Carpentry at Coughton
The Mason family were tenants of the Throckmortons and also worked on the Coughton estate.
The Mason family were tenants of the Throckmortons and also worked on the Coughton estate. Kate and Richard Mason had eight children, one of whom, Mabel, died in infancy. Richard owned and ran the Coughton Coach Works, employing four of his sons. They lived at 3 High Street and had premises on what is now Sambourne Lane, just over the road from Coughton Court. The Masons worked on the house and estate for 64 years.
Richard Mason Snr was a wheelwright, working on coaches and carriages. His skill meant that he was also contracted to fit the staircase in the Saloon when it was moved there from Harvington Hall in 1910.
Richard Mason Jnr was the village blacksmith, and William Mason was a wheelwright like his father.

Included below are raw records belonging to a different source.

PBE gives Co3Ti3Si2Ge (P-6, No. 174) (biaxial ε∥ = +1%, (0001) plane) a strain normal to the (0001) plane of -1.055 %.
PBEsol gives NbAlCr2Se6 (R3, No. 146) (biaxial ε∥ = +1.5%, (0001) plane) a strain normal to the (0001) plane of -1.562 %.
PBEsol predicts that PbSbAsO6 (P312) (-1.2% biaxial strain in the (0001) plane) has a strain normal to the (0001) plane of 1.263 %.
PBEsol gives Zn17Lu2 (R-3m, No. 166) (biaxial ε∥ = +2.4%, (0001) plane) a strain normal to the (0001) plane of -1.219 %.
PBEsol predicts that HgZnTe2 (R3m) (+2.4% biaxial strain in the (0001) plane) has a strain normal to the (0001) plane of -1.716 %.
PBEsol gives Mn2CaSb2 (P-3m1, No. 164) (biaxial ε∥ = -2.4%, (0001) plane) a strain normal to the (0001) plane of 2.250 %.
PBE predicts that MoWN2 (P3m1, No. 156) (biaxial ε∥ = +1.5%, (0001) plane) has a strain normal to the (0001) plane of -0.941 %.
PBE+D3(BJ) gives MoWSe4 (P-3m1, No. 164) (biaxial ε∥ = +4.5%, (0001) plane) a strain normal to the (0001) plane of -1.673 %.
PBE predicts that NbTaNa2O6 (R3, No. 146) (biaxial ε∥ = -3%, (0001) plane) has a strain normal to the (0001) plane of 2.307 %.
PBE+D3(BJ) gives CuSbPCl (P3m1, No. 156) (biaxial ε∥ = -2.25%, (0001) plane) (remark: doubtful) a strain normal to the (0001) plane of 2.347 %.
PBE gives GaAl5P6 (P31m, No. 157) (biaxial ε∥ = +1.6%, (0001) plane) a strain normal to the (0001) plane of -0.717 %.
PBEsol gives Co9Mo (P-6m2, No. 187) (biaxial ε∥ = -1.6%, (0001) plane) a strain normal to the (0001) plane of 1.000 %.
PBE gives AgCuCl2 (P3m1) (+2.4% biaxial strain in the (0001) plane) a strain normal to the (0001) plane of -2.291 %.
PBE+D3(BJ) predicts that InCuI4 (P-3m1, No. 164) (biaxial ε∥ = +2.4%, (0001) plane) has a strain normal to the (0001) plane of -2.500 %.
PBEsol gives RuLiN (P63mc, No. 186) (biaxial ε∥ = +1.6%, (0001) plane) a strain normal to the (0001) plane of -1.536 %.
rev-vdW-DF2 predicts that SnPbI4 (R-3m, No. 166) (biaxial ε∥ = +1%, (0001) plane) has a strain normal to the (0001) plane of -0.921 %.
PBE predicts that Co3RhSi4 (R3, No. 146) (biaxial ε∥ = +2.4%, (0001) plane) has a strain normal to the (0001) plane of -1.743 %.
rev-vdW-DF2 gives PbBrI (R3m, No. 160) (biaxial ε∥ = +2.4%, (0001) plane) a strain normal to the (0001) plane of -2.882 %.
r2SCAN gives CsBiRe2O8 (P-3m1) (-3% biaxial strain in the (0001) plane) a strain normal to the (0001) plane of 4.218 %.
PBEsol gives Ti2NbN3 (P-3m1) (+2.4% biaxial strain in the (0001) plane) a strain normal to the (0001) plane of -1.995 %.
LDA gives Sc2In2GaN5 (R3m) (+0.75% biaxial strain in the (0001) plane) a strain normal to the (0001) plane of -0.416 %.
PBEsol gives Ag2Mg2CO (R3m) (+0.8% biaxial strain in the (0001) plane) a strain normal to the (0001) plane of -0.721 %.
rev-vdW-DF2 predicts that WSnTe4 (P-6m2, No. 187) (biaxial ε∥ = -1.5%, (0001) plane) has a strain normal to the (0001) plane of 0.742 %.
PBEsol gives 4H-silicon carbide (P63mc, No. 186) (biaxial ε∥ = -3%, (0001) plane) a strain normal to the (0001) plane of 0.673 %.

Fred Mason was a coach painter. He and his brother Harry played in the Coughton cricket team for many years. Fred served on the Western Front during WW1 and was awarded the Military Medal for digging out his fellow soldiers after they were buried by a shell explosion. He was told that he was to receive the medal on his 21st birthday. He died of gas poisoning in 1917, aged twenty.
Harry Mason joined the Royal Marines in 1914, although he was underage. He was demobbed in 1920 and began working for his father as a wheelwright, painter and sign writer. After his father and brothers died, the family firm closed in 1929 and Harry continued working on the Coughton estate, signwriting and carrying out general maintenance.